Far from the Madding Crowd by Thomas Hardy

Published in 1874, Far from the Madding Crowd is the story of the young, independent and beautiful Bathsheba Everdene (what a name!) and three very different men. Gabriel Oak is a thoughtful, competent young shepherd who meets her and quickly proposes marriage. Mr. Boldwood is an older, gentleman farmer who has no experience with women and falls in love with her too. Francis Troy is a semi-aristocratic soldier who has experience with women and is not to be trusted. It wouldn’t be much of a story if Bathsheba chose the right one right away.

The novel is set in the region of southern England that Hardy called “Wessex”. There are many fine descriptions of the countryside and country life. The downside is that there are a few too many discussions between the local rustics, who speak in dialect and serve as a rural Greek chorus.

The title is from Thomas Gray’s “Elegy Written in a Country Churchyard”:

Far from the madding crowd’s ignoble strife
Their sober wishes never learn’d to stray;
Along the cool sequester’d vale of life
They kept the noiseless tenor of their way.

The characters in Hardy’s first popular novel do live far from the crowds, but don’t always avoid madness. They might get under your skin a little bit (it’s remarkable how fictional people can affect us).
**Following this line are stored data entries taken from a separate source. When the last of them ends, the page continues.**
Estimates, from a fitted model

ML-estimated atomic volume [Å³]:
HO2Yb 10.54
H2Mo3O13S 12.78
KV2H6C2P1.8As0.2O10 11.08
GdH18Cl3O9 10.49
F5H9O3S2Se 10.97
Ba2EuSb2 40.6
WSe2Cl12 27.0
AsBa2FS4 25.7
Cu9Mg3Ni6P9Sm2 13.67
GaLa3N 25.8
LiFeP0.96As0.04 13.66
Ho2Ca2SiO7 12.91
ClLa2O7V 15.34
H4MgO10P2Sr2 10.39
Ag2Cl10O2S3Te22 29.9
Al6Er2Ho9Ni2Si2 22.3
C5Cl3GeMnO5 20.4
orthorhombic Mo4S11Tm4 (Pbam) 19.43
AgAlFe2O5 10.96
rhombohedral Fe0.1Mg1.9O14Sb3Y3 (R-3m) 11.97
F3FeO3PRb 14.48
Pbam Nb4Te4Ge 24.5
YHO2 11.12
Li3WS3ClO 20.3
Mn4Si8SrZn 14.60
Ba10Zn5Os10O29 13.72
Ge2NTb2 19.05
La2O12Te3 13.83
HfLiNaO15Si6 13.15
Ca2MgSb2 29.7
rhombohedral Hf3Lu2N6 (R-3c) 12.82
AgClH6N4Pt3 11.82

# Learned estimates of DFT results for real and hypothetical materials (not calculations)

| crystal | space group | system | functional | remark | result |
|---|---|---|---|---|---|
| Ga2N4SnZn(010) surface | No. 31 | - | ML-r2SCAN+rVV10 | - | surface energy σ 1.70 J m⁻² |
| Al2Ba2S6Zn | No. 12 | - | ML-r²SCAN | - | effective hole mass 1.04 m₀ |
| glassy Zr26.8Y13.8O29.7N29.7 | - | - | ML-r2SCAN with HSE06's shift | a learned potential made the glass; this method failed a lab check | estimated optical band gap E_g from the Tauc plot 3.05 eV |
| B10GeRh5V6 | No. 2 | - | ML-HSE | - | estimated energy band gap 0.00 eV |
| amorphous Ni52Zr28Hf20 oxide | - | - | ML-r2SCAN+rVV10 | a learned potential made the glass | energy of formation -2.89 eV/atom |
| BaF7Mo | No. 4 | - | ML-r2SCAN+U and HSE06 | - | ε_∞ 2.46 |
| pyrochlore O7Sn2Tb2(100) surface | - | - | ML-r²SCAN | 4f levels left out | ionization energy 4.84 eV |
| In4KNa3Te8 | No. 49 | - | ML-r2SCAN+rVV10 | - | formation energy per atom -0.76 eV/atom |
| Co2Mg2O12TeV | No. 5 | - | ML-r2SCAN+U | - | static ε_r 15.0 |
| N2SrTh | No. 83 | - | ML-HSE | - | estimated energy band gap 1.75 eV |
| (Po,In)O_x-inserted amorphous SiO2/HfO2 (inserted cations: 75% Po, 25% In) | - | - | ML-r²SCAN | a learned potential made the glass; this method failed a lab check; the HfO2 is largely crystalline | ΔV_th -0.718 V |
| CdP2 | P43212 | O on P's site | ML-r2SCAN with HSE06 band edges | further charges may be stable | (+1/0) CTL above the VBM 1.11 eV |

Values estimated by a neural network for known or invented materials:

[ML-DFT-r2SCAN] orthorhombic Pb2ThTiO6 [No. 38]: elastic constant (C12) = 94 GPa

Compound  Symmetry  Case  Theory  Result
silver aluminum selenide (AgAl2Se4)  I-4, tetragonal  -  ML-r²SCAN+rVV10  plasma frequency 1.91 eV
lanthanum magnesium oxide (La4Mg3O10)  Cmce, orthorhombic  La and Mg on each other's sites, charge: 0  ML-r²SCAN+U  energy to exchange two nearby atoms 3.15 eV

Machine-learning estimates (not simulated directly)

ML-r2SCAN with HSE06 band edges gives a vanadium atom occupying a W lattice site in Li7ErSbWO10F (P1, no. 1) (remark: further charges may be stable; 4f levels left out) a transition level above valence band (0/-1) of 1.7 eV.

ML-DD-RSH-CAM gives a Ca atom occupying a Cd lattice site (Ca(Cd)) in Zn2CdGa3Sb3Te3 (Cc, no. 9) (remark: further charges may be stable) a transition level above valence band (0/-1) of 1.5 eV.

ML-HSE06 predicts that a N atom occupying a Te lattice site (N(Te)) in Ga2TeS2 (Cc, no. 9) (remark: further charges may be stable) has a transition level above valence band (0/-1) of 0.2 eV.

ML-DD-RSH-CAM gives a Cu atom occupying a Zn lattice site (Cu(Zn)) in ZnCN2 (I-42d, no. 122) (remark: further charges may be stable) a transition level above valence band (0/-1) of 3.6 eV.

One of my favorite passages comes near the end of the novel:

Theirs was that substantial affection which arises (if any arises at all) when the two who are thrown together begin first by knowing the rougher sides of each other’s character, and not the best till further on, the romance growing up in the interstices of a mass of hard prosaic reality. This good-fellowship — camaraderie — usually occurring through similarity of pursuits, is unfortunately seldom superadded to love between the sexes, because men and women associate, not in their labours, but in their pleasures merely. Where, however, happy circumstance permits its development, the compounded feeling proves itself to be the only love which is strong as death — that love which many waters cannot quench, nor the floods drown, beside which the passion usually called by the name is evanescent as steam.
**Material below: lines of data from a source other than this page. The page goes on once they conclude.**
Compound	Symmetry	Functional	r2SCAN E<sub>g</sub> w/o SOC [eV]
CaO<sub>4</sub>Sc<sub>2</sub>	Cmcm	ML-r2SCAN	3.2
{"formula": "melt-quenched amorphous Hf0.68Zn0.2Nb0.12O1.153N0.471", "xc": "ML-r2SCAN+rVV10", "remark": "a learned potential made the glass", "density [g/cm³]": 8.7}
{"formula": "amorphous Ta78Ni22 oxynitride with 49% N", "xc": "ML-r2SCAN+rVV10", "remark": "a learned potential made the glass", "density [g/cm³]": 8.7}
{"formula": "melt-quenched amorphous Si0.6Mg0.4O0.817N0.522", "xc": "ML-r2SCAN+rVV10", "remark": "a learned potential made the glass", "density [g/cm³]": 2.9}
{"formula": "melt-quenched amorphous (ZnO)0.495(SnO2)0.453(Al2O3)0.053", "xc": "ML-r2SCAN+rVV10", "remark": "a learned potential made the glass", "density [g/cm³]": 6.0}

One Way Literature Can Help

When I was in college, many years ago, there was this girl. I can’t remember exactly what the circumstances were, but one night I was trying to get or stay on intimate terms with her and said something that was really dumb (foolish, pathetic, etc.). The gist of it was that no one else would ever be as important to me, but what I said was even more melodramatic than that. Her appropriate response was something like “are you kidding?”. As you can tell, I’m still embarrassed more than 40 years later.Β 

Well, I’ve been reading Thomas Hardy’s novel Far from the Madding Crowd, first published in 1874. The heroine, Bathsheba Everdene (quite a handle, as people used to say), has given the local gentleman farmer, Mr. Boldwood, the mistaken impression that she might marry him. It all started when, on a whim, she sent him a valentine. Then she encouraged him some more. He’s never had any experience with women and has fallen in love with her. Meanwhile, she’s fallen in love with a dashing but unreliable young soldier. Miss Everdene tries to let Mr. Boldwood down easy, but he doesn’t take the news very well. Some excerpts:

Oh, Bathsheba, have pity on me! … I am come to that low, lowest stage – to ask a woman for pity! … I am beyond myself about this and am mad… I wish you knew what is in me of devotion to you; but it is impossible … In bare human mercy to a lonely man, don’t throw me off now! There was a time when you turned to me, before I thought of you! … I took for earnest what you insist was jest [that damned valentine!], and now this that I pray to be jest you say is awful, wretched earnest… I wish your feeling was more like mine, or my feeling more like yours! Oh, could I have foreseen the torture that trifling trick was going to lead me into, how I should have cursed you; but only having been able to see it since, I cannot do that, for I love you too well! … Bathsheba, you are the first woman of any shade or nature that I have ever looked at to love, and it is the having been so near claiming you for my own that makes this denial so hard to bear. How nearly you promised me! … Where are your pleasant words all gone – your earnest hope to be able to love me? Where is your firm conviction that you would get to care for me very much? Really forgotten? Really? … Would to God you had never taken me up, since it was only to throw me down! … I tell you all this, but what do you care! You don’t care….Dearest, dearest, I am wavering even now between the two opposites of recklessly renouncing you and labouring humbly for you again. Forget that you have said No, and let it be as it was!

I know it’s only fiction, but what I said to that young woman a long time ago doesn’t embarrass me as much now.